I'd frankly be a lot more comfortable if George W. Bush fought terrorism as an eccentric millionaire--using only his wiles and his butler.

To put this another way, it'd be a different sort of comic altogether if Batman merely sat in the Gotham Mayor's office and turned the entire city government into his goon squad.

Hilzoy, would you care to write another posting? One which actually attempts to address what Klavan said, instead of one which riffs off on the usual tired crap without even vaguely touching upon Klavan's observations while purporting to be a rebuttal?

No, you won't. Because that would require intellectual integrity. And heft. Neither of which you have ever (to my knowledge) demonstrated.

Last Years Man: You're one of the few people who can break Godwin's law and still have my respect.

Actually, by definition, when the originator of a thread is discussing things the Nazis have done, the originator is not breaking Godwin's Law by any possible distortion of the meaning. Godwin himself asserts he formulated his Law intending "to build a counter-meme designed to make discussion participants see how they are acting as vectors to a particularly silly and offensive meme" and to curtail glib Nazi comparisons.

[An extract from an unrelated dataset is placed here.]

19.15], [-8.37, 8.9, 19.16], [-8.84, 14.96, 19.51], [-8.27, 11.37, 19.56], [-5.79, 12.0, 19.81], [-10.11, 14.35, 20.37], [-11.71, 6.2, 20.65], [-7.06, 11.41, 20.66], [-11.56, 8.74, 21.13], [-12.31, 16.6, 21.0], [-6.79, 9.85, 21.06], [-9.47, 5.47, 21.09], [-7.34, 12.31, 21.97], [-10.87, 12.54, 22.32], [-9.02, 14.13, 22.67], [-2.81, 10.31, 22.42], [-12.86, 7.69, 22.95], [-15.1, 8.63, 22.86], [-10.62, 11.28, 23.32], [-11.27, 15.04, 23.23], [-10.61, 5.66, 23.43], [-9.56, 11.71, 24.51], [-4.45, 10.81, 24.38], [-9.31, 6.35, 24.14], [-5.38, 8.81, 25.28], [-7.3, 10.18, 24.72], [-12.4, 16.34, 25.13], [-6.27, 12.21, 24.29], [-8.74, 5.29, 25.25], [-0.28, 3.74, 7.1], [0.92, 5.48, 8.14], [-10.16, 9.87, 7.88], [1.03, 7.81, 7.89], [-1.1, 8.63, 7.94], [-0.38, 2.65, 8.25], [-1.25, 6.3, 8.33], [-13.72, 14.22, 8.68], [0.81, 3.13, 9.31], [-11.69, 11.42, 9.25], [-12.43, 14.9, 9.4], [-11.83, 8.94, 9.58], [-14.19, 9.73, 9.7], [-2.66, 7.7, 9.81], [-13.89, 12.19, 10.09], [-12.08, 14.01, 10.7], [1.33, 5.25, 10.74], [-0.47, 3.4, 11.46], [0.95, 7.77, 11.59], [-10.64, 9.79, 11.62], [-15.41, 8.87, 11.64], [1.12, 6.2, 12.02], [-15.27, 11.36, 12.07], [-12.79, 11.99, 12.33], [-0.13, 5.59, 12.87], [2.35, 6.22, 13.12], [-14.07, 11.42, 13.18], [2.44, 8.69, 13.53], [-2.3, 7.8, 13.54], [-13.87, 9.84, 13.59], [-12.44, 14.17, 13.75], [-14.31, 12.38, 14.45], [-0.83, 3.58, 14.49], [1.04, 5.37, 15.19], [-10.37, 9.84, 15.35], [1.2, 7.8, 15.4], [-1.06, 8.69, 15.41], [-0.59, 2.63, 15.76], [-1.16, 6.22, 15.81], [-13.61, 14.38, 16.06], [0.67, 3.2, 16.62], [-11.78, 11.37, 16.87], [-12.34, 14.96, 16.93], [-11.87, 8.9, 17.28], [-14.14, 9.79, 17.29], [-2.57, 7.74, 17.34], [-13.98, 12.22, 17.5], [-12.11, 14.01, 18.2], [1.37, 5.21, 18.24], [-0.5, 3.42, 18.94], [0.94, 7.74, 19.1], [-10.63, 9.79, 19.15], [-15.38, 8.9, 19.16], [1.13, 6.17, 19.51], [-15.28, 11.37, 19.56], [-12.8, 12.0, 19.81], [-0.12, 5.5, 20.39], [2.33, 6.22, 20.62], [-14.06, 11.43, 20.68], [2.39, 8.72, 21.02], [-2.31, 7.77, 21.06], [-13.9, 9.86, 21.11], [-12.48, 14.18, 21.21], [-14.23, 12.46, 21.9], [-1.2, 3.61, 22.6], [0.97, 5.31, 22.66], [-10.01, 10.09, 22.37], [1.15, 7.67, 22.8], [-1.05, 8.8, 23.0], [-0.49, 2.52, 23.56], [-1.31, 6.4, 23.39], [-13.8, 14.57, 23.7], [1.01, 3.07, 23.8], [-11.99, 10.63, 23.92], [-12.36, 14.84, 24.43], [-11.99, 8.39, 25.1], [-14.27, 9.45, 24.85], [-3.03, 7.93, 24.79], [-13.88, 11.85, 24.76], [-12.09, 13.52, 25.32], [-3.24, 12.53, 7.1], [-6.09, 5.48, 8.14], [-0.18, 1.08, 7.88], [-5.99, 7.81, 7.89], [-8.11, 8.63, 7.94], [-3.34, 11.44, 8.25], [-8.26, 6.3, 8.33], [-3.75, 5.42, 8.68], [-2.16, 11.93, 9.31], [-1.72, 2.62, 9.25], [-2.46, 6.11, 9.4], [2.2, 8.94, 9.58], [-0.17, 9.73, 9.7], [-9.67, 7.7, 9.81], [-3.92, 3.39, 10.09], [-2.1, 5.21, 10.7], [-5.68, 5.25, 10.74], [-3.44, 12.19, 11.46], [-6.06, 7.77, 11.59], [-0.67, 1.0, 11.62], [-1.39, 8.87, 11.64], [-5.89, 6.2, 12.02], [-1.24, 11.36, 12.07], [-2.82, 3.19, 12.33], [-7.14, 5.59, 12.87], [-4.66, 6.22, 13.12], [-4.1, 2.63, 13.18], [-4.57, 8.69, 13.53], [-9.31, 7.8, 13.54], [0.15, 9.84, 13.59], [-2.47, 5.37, 13.75], [-4.34, 3.58, 14.45], [-3.79, 12.38, 14.49], [-5.97, 5.37, 15.19], [-0.39, 1.05, 15.35], [-5.81, 7.8, 15.4], [-8.07, 8.69, 15.41], [-3.55, 11.42, 15.76], [-8.17, 6.22, 15.81], [-3.64, 5.59, 16.06], [-2.29, 12.0, 16.62], [-1.8, 2.58, 16.87], [-2.37, 6.17, 16.93], [2.15, 8.9, 17.28], [-0.12, 9.79, 17.29], [-9.58, 7.74, 17.34], [-4.0, 3.42, 17.5], [-2.13, 5.21, 18.2], [-5.64, 5.21, 18.24], [-3.46, 12.22, 18.94], [-6.07, 7.74, 19.1], [-0.66, 0.99, 19.15], [-1.36, 8.9, 19.16], [-5.88, 6.17, 19.51], [-1.26, 11.37, 19.56], [-2.83, 3.2, 19.81], [-7.11, 5.51, 20.38], [-4.69, 6.27, 20.66], [-4.11, 2.64, 20.69], [-4.47, 8.78, 21.17], [-9.35, 7.8, 20.94], [0.16, 9.87, 21.08], [-2.51, 5.37, 21.34], [-4.38, 3.67, 21.9], [-4.18, 12.59, 22.5], [-5.96, 5.5, 22.72], [-0.44, 1.0, 22.89], [-5.72, 7.9, 23.07], [-8.08, 8.87, 22.89], [-3.36, 11.49, 23.38], [-8.14, 6.47, 23.01], [-3.66, 5.43, 23.85], [-6.3, 3.57, 24.28], [-1.23, 2.23, 25.02], [-2.53, 6.41, 24.48], [2.25, 8.52, 24.65], [0.4, 9.9, 24.35], [-9.73, 7.84, 24.53], [-3.7, 3.16, 25.1], [-1.86, 6.02, 25.93], [-3.75, 3.04, 37.71], [-2.61, 5.42, 37.82], [-15.53, 11.67, 37.41], [-4.8, 6.3, 36.98], [-0.6, 4.17, 36.92], [-1.92, 2.13, 36.3], [0.78, 6.2, 36.22], [-1.67, 7.42, 35.95], [-3.02, 4.57, 35.42], [-0.27, 10.58, 34.98], [2.29, 9.17, 34.67], [-0.59, 5.22, 34.51], [-1.24, 2.86, 33.96], [-5.45, 5.06, 33.9], [-15.89, 10.9, 33.39], [-3.54, 3.48, 33.17], [-2.32, 6.12, 32.81], [1.17, 9.74, 32.44], [0.64, 4.54, 32.05], [-0.6, 1.97, 31.67], [-4.45, 4.95, 31.47], [-15.23, 10.13, 30.95], [-2.49, 3.46, 30.85], [-1.12, 5.48, 30.38], [0.09, 10.27, 30.15], [2.63, 9.09, 29.87], [-0.09, 3.08, 29.41], [1.24, 5.93, 29.08], [-1.21, 7.22, 28.76], [-2.53, 2.47, 28.43], [-1.93, 4.92, 27.88], [-14.71, 11.36, 28.01], [-4.41, 5.51, 27.29], [0.6, 4.22, 27.12], [-0.55, 1.86, 26.92], [-0.06, 6.53, 26.61], [-12.24, 7.43, 37.71], [-11.1, 9.81, 37.82], [-7.04, 7.27, 37.41], [-13.29, 10.69, 36.98], [-9.1, 8.57, 36.92], [-10.41, 6.53, 36.3], [-7.71, 10.59, 36.22], [-10.17, 11.82, 35.95], [-11.51, 8.97, 35.42], [-8.76, 14.98, 34.98], [-6.2, 13.57, 34.67], [-9.08, 9.61, 34.51], [-9.73, 7.26, 33.96], [-13.94, 9.46, 33.9], [-7.39, 6.5, 33.39], [-12.03, 7.88, 33.17], [-10.82, 10.52, 32.81], [-7.33, 14.13, 32.44], [-7.86, 8.94, 32.05], [-9.09, 6.35, 31.68], [-12.92, 9.38, 31.48], [-6.74, 5.71, 30.97], [-10.95, 7.9, 30.87], [-9.58, 9.93, 30.37], [-8.4, 14.73, 30.16], [-5.87, 13.43, 29.84], [-8.6, 7.43, 29.42], [-7.26, 10.28, 29.03], [-9.65, 11.62, 28.58], [-11.04, 6.91, 28.44], [-10.36, 9.31, 27.99], [-6.3, 6.93, 27.9], [-12.6, 10.25, 27.46], [-8.11, 8.5, 27.13], [-9.29, 5.57, 27.15], [-8.64, 10.92, 26.15], [-5.97, 9.63, 37.71], [-4.83, 12.01, 37.82], [-0.77, 9.47, 37.41], [-7.02, 12.89, 36.98], [-2.83, 10.77, 36.92], [-4.14, 8.73, 36.3], [-5.49, 4.0, 36.22], [-7.95, 5.22, 35.95], [-5.24, 11.17, 35.42], [-6.54, 8.38, 34.98], [-3.98, 6.98, 34.67], [-2.81, 11.81, 34.51], [-3.46, 9.46, 33.96], [-7.67, 11.66, 33.9], [-1.12, 8.7, 33.39], [-5.76, 10.07, 33.17], [-4.54, 12.72, 32.81], [-5.1, 7.54, 32.44], [-1.59, 11.14, 32.05], [-2.82, 8.53, 31.67], [-6.66, 11.54, 31.47], [-0.46, 7.91, 31.01], [-4.7, 10.02, 30.84], [-3.35, 12.07, 30.41], [-6.18, 8.05, 30.17], [-3.62, 6.78, 29.82], [-2.31, 9.61, 29.4], [-5.09, 3.68, 28.97], [-7.51, 4.92, 28.69], [-4.69, 8.91, 28.45], [-4.18, 11.39, 28.02], [-0.04, 9.23, 27.81], [-6.5, 12.11, 27.38], [-1.96, 10.7, 27.04], [-2.72, 7.92, 26.94], [-6.82, 4.31, 26.28], [-14.46, 14.03, 37.71], [-13.32, 16.41, 37.82], [-9.26, 13.87, 37.41], [1.47, 8.5, 36.98], [-11.32, 15.16, 36.92], [-12.63, 13.12, 36.3], [-13.99, 8.4, 36.22], [-16.44, 9.62, 35.95], [-13.73, 15.56, 35.42], [-15.03, 12.78, 34.98], [-12.48, 11.37, 34.67], [-11.3, 16.21, 34.51], [-11.95, 13.86, 33.96], [0.83, 7.26, 33.9], [-9.62, 13.09, 33.39], [-14.25, 14.47, 33.17], [-13.04, 17.11, 32.81], [-13.6, 11.94, 32.44], [-10.08, 15.53, 32.05], [-11.29, 12.98, 31.66], [1.86, 7.18, 31.49], [-8.93, 12.35, 30.93], [-13.16, 14.47, 30.9], [-11.81, 16.5, 30.34], [-14.66, 12.5, 30.23], [-12.06, 11.27, 29.88], [-10.79, 14.08, 29.36], [-13.51, 8.28, 29.01], [-16.06, 9.4, 28.65], [-13.2, 13.4, 28.55], [-12.65, 15.81, 27.91], [-8.42, 13.65, 27.82], [2.03, 7.88, 27.56], [-10.13, 15.34, 27.07], [-11.32, 12.69, 26.97], [-15.2, 8.76, 26.32]], "largest_force_eV_per_A": 0.065}, "run_times": ["structure search with the learned potential PET-MAD and D3 (384 atoms): 1,874 s on 16 vCPUs (AMD EPYC).", "r²SCAN+rVV10 potentials and edges of a bulk crystal in our DFT code (32 atoms): 19 s on 16 vCPUs (Intel Xeon).", "HSE06 band edges of a bulk crystal in our DFT code (32 atoms): 12 s on 60 vCPUs (AMD EPYC).", "r²SCAN+rVV10 relaxation of a slab in our DFT code, 3 runs (384 atoms): 2,018 to 3,356 s each on 60 vCPUs (Intel Xeon).", "r²SCAN+rVV10 single point of a slab in our DFT code, 3 runs (384 atoms): 687 to 838 s each on 60 vCPUs (Intel Xeon).", "r²SCAN+rVV10 relaxation of a slab in our DFT code, 4 runs (144 to 240 atoms): 209 to 620 s each on 16 vCPUs (AMD EPYC, Intel Xeon).", "r²SCAN+rVV10 single point of a slab in our DFT code, 4 runs (144 to 240 atoms): 131 to 394 s each on 16 vCPUs (AMD EPYC, Intel Xeon)."]}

When a government is kidnapping people, imprisoning them without legal jurisdiction, and torturing them, Nazi comparisons are not glib.

And even more to the point it is less about what the Nazis have done but about how they viewed themselves doing it. The idea of "staying clean" while committing atrocities and punishing those that "break the code of honor", thus "tainting" the "noble" purpose of the atrocities. "We killed him but we did not steal his watch!"*

*there is actually a Norse story of a Viking that stole something from a sleeping stranger, got a bad conscience and went back to kill the original owner (while awake), so the valuables would be his by honorable means.

As one of Chotiner's commenters noted, Bush is not Batman; Bush is Palpatine.

Neither of which you have ever (to my knowledge) demonstrated.

Since there's little to indicate that "a" actually read the post, as opposed to cutting and pasting the tired boilerplate crap that doesn't even vaguely touching upon Hilzoy's observations while purporting to be a rebuttal, this last statement might actually be true.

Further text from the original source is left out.